Trapping can be an important means of reducing feral pig numbers. However, the technique is time consuming and traps are expensive to construct and maintain. This means trapping is best used either where poisoning is impractical, or as a follow-up control measure after poisoning.

The effectiveness of trapping is influenced by site selection, free-feeding, trap type and construction method, and on the behaviour of the pigs. Best results are achieved when the pigs are short of food and the trap sites have been carefully selected.

Once the decision to trap has been made, keep interference to a minimum. In particular avoid shooting and do not allow disturbance by dogs.

Trap site

Traps should be sited where pig activity is already concentrated. Examples include beside pads or resting areas, near feeding areas in crops or pasture, or close to watercourses or wallows.


Free-feeding is essential to attract pigs to the traps and should begin before the traps are constructed. A variety of foods may be offered including grain, feed pellets and fruit. Water has also proved to be attractive to feral pigs in dry conditions.

Do not start building the traps until food is regularly being taken by feral pigs. Ensure that food is being consumed by feral pigs and not by other species such as kangaroos or domestic stock. At this time restrict free-feeding to the area close to the traps. If the pigs are wary, construct the traps in stages over a few days and fix them open to allow free entry and exit to the pigs. Ensure that plenty of feed is available both outside and inside the trap. Do not ‘arm’ the traps until pigs readily enter them to feed.

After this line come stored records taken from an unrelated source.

First-principles data

rhombohedral CdLuPO [R-3m] | DFT-r2SCAN | mass per unit volume 7.854 g/cm3 | average nearest-neighbor distance 2.327 Å | lattice parameter a 3.982 Å | c lattice constant 30.89 Å | average Cd-site bond length (7 nearest neighbors) 2.778 Å
orthorhombic B6N5Sb [Pmm2] | DFT-PBEsol | electronic DOS in a window of about ±0.4 eV centered on the Fermi energy 0.108 states/eV per atom
Cs2NaRhF6 [Fm-3m] | BLYP | atomic volume 18.1 Å^3/atom
tetragonal Ag2CaS4 [I4_1/a] | BEEF-vdW | ΔEf -0.52 eV/atom
Al6P5As [Pmm2] | DD-RSH-CAM | calculated Eg 2.16 eV
orthorhombic Al3InP3As [Pmm2] | mBJ | calculated Eg 2.14 eV
orthorhombic AuLaO3 [Ama2] | DFT-HSE06 | ΔEf -1.91 eV/atom
tetragonal Hg2ZnMgS4 [I-42m] | DFT-PBEsol | lowest zone-center optical phonon frequency (negative if imaginary) 34.75 cm-1
tetragonal ZnCu2I4 [P-42m] | AM05 | Debye temperature ΘD from the average sound velocity 159.3 K
orthorhombic Al5P3Se3 [Pmm2] | DFT-r2SCAN | harmonic average of the effective mass of holes over crystal directions 0.838 m_0 | ω_max(Γ) of the simulation cell 459.7 cm-1
monoclinic K2HfBr6 (potassium hexabromohafnate) [C2/m] | DFT-PBEsol | atomic volume 32.3 Å^3/atom
monoclinic Nb2CrTaV2C6 [C2] | DFT-r2SCAN (remark: not the ground state; doubtful) | ΔEf -0.50 eV/atom
orthorhombic InSc2YN4 [Pmm2], biaxially strained by -1% in the (010) plane | DFT-HSE06 | calculated direct gap Eg,dir 1.839 eV
Sr2SiAl7 [P-4m2] | SevenNet-0 (machine-learned potential) | atomic volume 22.0 Å^3/atom
Zn4S3Se [P-4m2], at 4 GPa | CHGNet 0.3.0 (machine-learned potential) | atomic volume 20.0 Å^3/atom
hexagonal InAg6Sb [P-6m2] | DFT-PBEsol | K0 100 GPa
hexagonal CuGdO2 [P6_3/mmc], biaxially strained by -1% in the (0001) plane | MACE-MPA-0 (machine-learned potential) | lowest zone-center optical phonon frequency (negative if imaginary) 32.23 cm-1
rhombohedral B2NP [R3m] | DFT-HSE06 | ΔEf -0.35 eV/atom
tetragonal Zn2CdMg2Te5 [I-4m2] | MS-PBEl | ΔEf -0.63 eV/atom
orthorhombic Al5TaTi2 [Pmmm] | DFT-HSE06 | electronic DOS in a window of about ±0.2 eV centered on the Fermi energy 0.252 states/eV per atom
monoclinic AuAg3Li4S4 [C2/m] | rev-vdW-DF2 (remark: doubtful: it includes the strain energy of another functional's geometry) | ΔEf -0.78 eV/atom
eta-Hf3N2 | HSE06+D3(BJ) | ΔEf -1.66 eV/atom
tetragonal In2GeTe [I-42d], biaxially strained by -1.6% in the (001) plane | DFT-HSE06 | calculated direct gap Eg,dir 0.451 eV
MnCo2 [Fd-3m] | DFT-PBEsol | K0 184 GPa
Fr2KLaI6 [Fm-3m] | DFT-r2SCAN | atomic volume 54.5 Å^3/atom
monoclinic VTiSi2 [P2/m] | PET-OMAD-S (machine-learned potential) | ΔEf -0.49 eV/atom
rhombohedral In2N [R-3m] | rVV10 | electronic DOS in a window of about ±0.2 eV centered on the Fermi energy 0.289 states/eV per atom
chalcopyrite silver indium telluride, uniaxial ε_[110] = +2.25%, ε⊥ = 0 | DD-RSH-CAM | calculated Eg 1.04 eV; vs experiment: unstrained AgInTe2 (I-42d): band gap = 0.95 eV (photoconductivity)
Sr2Ca2Mg2AsP3 [Cm], +2.25% shear strain between [001] and [010] | DFT-r2SCAN (remark: without LO-TO splitting) | highest optical phonon frequency at Γ 344 cm-1
rhombohedral HfZnF6 [R-3] | TASK | me* 2.68 m_0
tetragonal Al3NiIrRu [P4mm] | SevenNet-l3i5 (machine-learned potential) | Voigt–Reuss–Hill shear modulus 59.64 GPa | modulus of elasticity (Hill average) 162.6 GPa | elastic constant C11 285.0 GPa | elastic constant C12 166.1 GPa | elastic constant C13 156.1 GPa | elastic constant C33 263.9 GPa
K3F2Br [Immm], +4.5% uniaxial strain along [100], other dimensions held | SevenNet-0 (machine-learned potential) | lowest zone-center optical phonon frequency (negative if imaginary) 44.14 cm-1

Trap design and construction

Three basic trap designs are in common use. All are steel mesh live traps that the pigs enter through a one-way gate. Traps must be very robust and strongly anchored; steel mesh panels are welded or wired together and wired to star pickets driven (on an angle) securely into the ground. Bury the base of the mesh for extra security, making sure it does not keep the entrance open when the trap is armed. Roof the trap with steel mesh if the trap walls are less than 1.75m high.

Drawing of a feral pig in a trap.
Feral pig in a trap

Panel trap

This is constructed of at least four rectangular weldmesh panels that may be supported on a steel frame. Panels should be a convenient size for transport and handling. Traps are erected to form an enclosure, supported by star pickets angle-driven into the ground outside the trap at the corners and centres of the panels. Bracing with cross wires between the pickets may strengthen the trap to withstand the impact of large boars. Entry to the trap is by a side-hinged or vertical gate.

Drawing of a panel trap used for feral pig control.
Panel trap.

Box trap

This is a transportable cage made of weldmesh on a steel frame. It is usually small enough to be carried in the tray of a utility. Entry can be via a side-hinged or vertical gate.